Lawmaker Irina Unzhakova, a member of the national state committee on women’s rights, family and demographic policy, said there were no government statistics on polygamy.
“Having a tokal is a way of proving one’s prestige among the elite,” she said, adding, “Polygamy is spread only among high earning men that are capable of supporting several families.”
Noortas said that based on her own research, the phenomenon was more widespread, including in the regions. Nonetheless, she noted that a first wife had a lot to lose if she sought a divorce, not least because of low rates of alimony. In 2014, the average payment was 27,160 tenge or 84 US dollars a month.
In Kazakstan’s patriarchal culture, it’s men who mostly own such assets, and it is left to their discretion as to whether or not to share them with an ex-wife.
“Imagine the situation: an official wife in Kazakstan discovers that her husband has been unfaithful and she wants a divorce,” she said. “But there is something that stops her: as soon as she gets a divorce, she loses everything – her social status and the property [commonly only registered in the man’s name]. So it's not the one who cheated but the one who was cheated on who faces a double burden.”
Supreme court judge Elena Maksyuta told IWPR that it was rare for women to successfully sue for support and the division of property.
“On average, there are not more than ten cases a year in each Kazak region,” she said.
Unofficial wives have even less protection.
“There is no such definition as a tokal in Kazak law,” said lawyer Svetlana Romanovskaya, who chairs the National Board of Mediators of Kazakstan.
She said that mediation often helped to calm tensions and “find a common language between all members of a family,” with the issues of property and child support the most common stumbling blocks.
“As a result [of consultation], the parties sign a mediation agreement which helps to set priorities and finalise details,” Romanovskaya continued.
Beyond that, a tokal can expect little recourse to the law. Maksyuta said that an unofficial wife could at best claim payments to support the delivery of a child, if a court was able to prove paternity.
“A woman [in an unregistered marriage] is not by law entitled to anything else,” Maksyuta said.
Children, however, are entitled to maintenance regardless of their status as long as a court also certifies their paternity.
“Children born outside of official marriage, have the same rights to support as the ones born in official marriage.
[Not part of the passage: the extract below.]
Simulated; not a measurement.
{"reaction": "[Ti(OH)₄(H₂O)₂] + H₃P₂O₇⁻ + H⁺ ⇌ [TiO(H₂P₂O₇)(H₂O)₃] + 2 H₂O", "what": "Exchange of hydroxide, oxide or water for H₃P₂O₇⁻, and a proton, to give Ti(IV) with 1 × pyrophosphate, at a net charge of 0", "ligand": {"name": "pyrophosphate", "as_a_neutral_molecule": "H₄P₂O₇", "SMILES_without_its_movable_protons,_and_with_its_donors_numbered": "[O-:1]P([O-:2])(=[O:3])OP([O-:4])([O-:5])=[O:6]"}, "about": "An equilibrium in water at 25 °C and infinite dilution, of the sort that decides what wet etches, cleans and polishes dissolve and keep in solution. A complex here has one central atom, and is given in its lowest form found, with whatever number of bound waters that has. Ions and ligands are crossed to fill series, so many of these species would really precipitate, polymerise or react further, or form too slowly to be seen, and none of that is considered.", "series": ["Exchange of hydroxide, oxide or water for H₃P₂O₇⁻, and a proton, to give M(IV) with 1 × pyrophosphate, at a net charge of 0", "Exchange of hydroxide, oxide or water for L, with a charge of −1, and a proton, to give Ti(IV) with 1 × L, at a net charge of 0", "Exchange of hydroxide, oxide or water for H₃P₂O₇⁻, and a proton, to give Ti(IV) with n × pyrophosphate, at a net charge of 0", "Exchange of hydroxide, oxide or water for H₃P₂O₇⁻, and a proton, to give Ti(IV) with 1 × pyrophosphate, at a net charge of q"], "method": {"solvent": "There are two models of the water, both inside a continuum. The fuller one gives each solute 12 explicit outer waters, beyond any that are bound to its centre. The other has no outer waters. The continuum has no hydrogen bonds, and hydrates small or highly charged ions too weakly, so without outer waters a reaction that neutralises charge is often too favourable by many powers of ten.", "structures": "The learned potential OrbMol-v2, with a cheap continuum and corrections from DFT, searched the number of bound waters, the donors, the protons' places, the shape and the conformation. The lowest forms were then relaxed in B3LYP-D4 by PySCF, in C-PCM water with SMD's radii, with def2-SVP on H to F, def2-TZVP on heavier atoms (less the main groups' f functions), and diffuse functions on N, chalcogens and halogens. They were ranked by their free energy in ωB97M-V, the main method, less 8 kJ/mol for each bound water, which is our estimate of its gain from outer waters. The lowest was given outer waters, as were any close second and any likely form with one or two more bound waters, which may last only among outer ones. The lowest of those was then taken, by that method and the potential's vibrations. It's used in every method. The model with no outer waters uses the form from which that cluster was begun, which needn't be its own lowest. Except under its clusters, a species is described below as it is with no outer waters.", "outer_waters": "The learned potential searched about 250 arrangements of the outer waters on that form, and B3LYP-D4 relaxed the whole of the likeliest cluster in which the solute keeps its protons and ligands. Its vibrations are from one-sided differences of DFT's forces, less the potential's estimate of their anharmonic error. A solute X has the chemical potential of X(H₂O)₁₂, less that of (H₂O)₁₂ at a twelfth of the liquid's concentration. One minimum so stands for the liquid's many arrangements. The solute's conformation isn't searched again among the waters, so it may keep an inner hydrogen bond that they would really open. A free ligand, or an ion with only water's ligands, has the mean of up to three independent searches. Any CCSD(T) value with outer waters is ωB97M-V's, plus what CCSD(T) changes in the reaction without them, in which each proton is for this counted as H₃O⁺ less H₂O. There is none if a species has another form among the waters.", "free_energies": "All methods share the terms for nuclear motion: a rigid rotor with B3LYP-D4's unscaled harmonic vibrations, from differences of its forces, with Grimme's free-rotor entropy for modes under about 100 cm⁻¹. Small imaginary wavenumbers, which waters' nearly free turns often give, count as real. The terms include the spin's multiplicity and the symmetry number, which for a complex and its clusters is that of its donors on the nearest ideal polyhedron, halved if it's chiral and its ligand isn't. A linear complex has the whole molecule's, if that is larger. Other forms, conformers and orbital degeneracy aren't counted. Solutes are at 1 mol/L, and water is the pure liquid.", "open_forms": "Where one of the free ligand's lowest forms was closed by a hydrogen bond from an acidic OH, its open conformers were searched too, and the lowest was also given outer waters, unless it lay far higher.", "energies": "Final energies are single points by PySCF, in the def2-TZVPD basis with density fitting, in SMD's continuum of water at 25 °C, with SMD18's radii for Br and I and at least 2 Å for each metal. Elements past Kr have def2's scalar-relativistic core potentials, and there is no other relativity, no spin–orbit coupling and no counterpoise correction. The second continuum is C-PCM, with 1.2 times the van der Waals radii (1.32 Å for H, and at least 2.4 Å for metals) and no surface tensions. The values in a vacuum are on the same structures. There most ions with two or more negative charges don't bind their last electrons, which only the basis holds in. CCSD(T) is a composite estimate of its basis limit in a vacuum, with ωB97M-V's solvation energy added: Hartree–Fock in quadruple zeta, MP2's correlation extrapolated from triple and quadruple zeta (both by PySCF), and Psi4's DLPNO-CCSD(T) less its local MP2 in triple zeta, with its normal cut-offs, but for a tight one on pairs and looser ones on triples. The bases are jun-cc-pV(n+d)Z for H, B to F and Al to Cl, cc-pwCVnZ for the d block, and aug-cc-pwCVnZ less its highest diffuse shell for the heavier p block, with core potentials from Cu on. The d block's outer cores and the heavier p block's d shells are correlated, and other cores are frozen. On 14 small reactions of ours, the local approximation was 0.014 eV (0.6% of their mean size) from canonical CCSD(T) on average, and at most 0.04 eV (3%), and bound every complex a little too weakly.", "water": "With outer waters, a water molecule's chemical potential is the step from (H₂O)₁₂ to (H₂O)₁₃, by the means of about 16 searches of each. Without them, it's that of one molecule in the continuum, at 55.34 mol/L.", "protons": "With outer waters, the proton's chemical potential is calculated, as the step from (H₂O)₁₂ to H⁺(H₂O)₁₂. Without them it isn't calculated: its hydration free energy is −1112.5 kJ/mol, which Tissandier and colleagues derived from measurements (as given by Kelly, Cramer and Truhlar, J. Phys. Chem. B 111, 408).", "properties": "Charges, spins and Wiberg's bond orders are of ωB97M-V's orbitals in SMD, in intrinsic atomic orbitals that are built on the free atoms' Hartree–Fock orbitals. The frontier levels are that calculation's too, where the lowest empty one is often a diffuse state, and the dipole is about the centre of mass.", "tests": "Of 210 species that were searched again with twice the starts, 7 came out over 14 kJ/mol lower with outer waters, which is 2.5 powers of ten in a constant, and 5 as much higher. The largest fall was 20 kJ/mol. Of 893 searches of outer waters on ions that had several, 4 ended over 25 kJ/mol above another. Such a stray is left out, but wouldn't be noticed in a complex with a ligand, which has only one. In 91 reactions with no outer waters, ωB97M-V/def2-QZVPPD was 3.0 kJ/mol from the main method on average (4.7% of their free energies' mean size). In 91 reactions with no outer waters, ωB97M-V by Psi4 was 0.9 kJ/mol from the main method on average (1.4% of their free energies' mean size).", "runs": "The runs below include those on rival forms, whose warnings needn't apply to the forms that are used."}, "doubts": ["Some of these results are doubtful; see the notes after them."], "results": [{"model": "with 12 outer waters", "equation": "[Ti(OH)₄(H₂O)₂] + H₃P₂O₇⁻ + H⁺ ⇌ [TiO(H₂P₂O₇)(H₂O)₃] + 2 H₂O", "known_error": "We found too few measured constants of this sort to check it. As a rough guide, this is the check of our binding constants. Against 287 binding constants that were measured, or follow from measured constants, ωB97M-V's values with 12 outer waters were 1.8 powers of ten off on average (52% of their mean size), with a mean error of +0.6.", "scatter": "Independent searches of one solute's outer waters scatter by about 6 kJ/mol, which here is a standard deviation of about 1.4 in the value.", "log₁₀ K of exchange": {"ωB97M-V": 13.3, "PBE0-D3(BJ)": 11.6, "r²SCAN-D4": 7.8, "CCSD(T)": 22.1}, "agreement": "The 4 methods agree in sign, and span 14.3, or 108% of ωB97M-V's value. They share the structures and the model of the water, whose errors aren't in that spread."}, {"model": "with no outer waters", "equation": "[Ti(OH)₄(H₂O)₂] + H₃P₂O₇⁻ + H⁺ ⇌ [TiO(H₂P₂O₇)(H₂O)₃] + 2 H₂O", "known_error": "We found too few measured constants of this sort to check it. As a rough guide, this is the check of our binding constants. Against 287 binding constants that were measured, or follow from measured constants, ωB97M-V's values with no outer waters were 8.1 powers of ten off on average (232% of their mean size), with a mean error of +8.0.", "log₁₀ K of exchange": {"ωB97M-V": 15.6, "PBE0-D3(BJ)": 18.1, "r²SCAN-D4": 14.6, "LC-ωPBE-D3(BJ)": 20.7, "CCSD(T)": 26.0}, "agreement": "The 5 methods agree in sign, and span 11.4, or 73% of ωB97M-V's value. They share the structures and the model of the water, whose errors aren't in that spread.", "in_another_continuum": {"ωB97M-V in C-PCM": 13.6}}], "free_energy's_parts_kJ_per_mol": {"ωB97M-V energy in a vacuum": -1323.0, "ωB97M-V SMD solvation": 56.9, "the protons' cited hydration": 1112.5,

The same goes for property rights,” she continued.
Noortas said that this was a sad reflection of the way in which Kazak women saw themselves. Women became tokals simply so they could be supported financially and materially.
“There are no other motivations beyond that. If women were more self-reliant, things could have been different," she said.
"Society itself should openly condemn such cases until these people realise it’s not ok to act like that towards women. This movie was shot for this reason. It’s an attempt to take this issue from being talked about around the kitchen table and put it on the public agenda."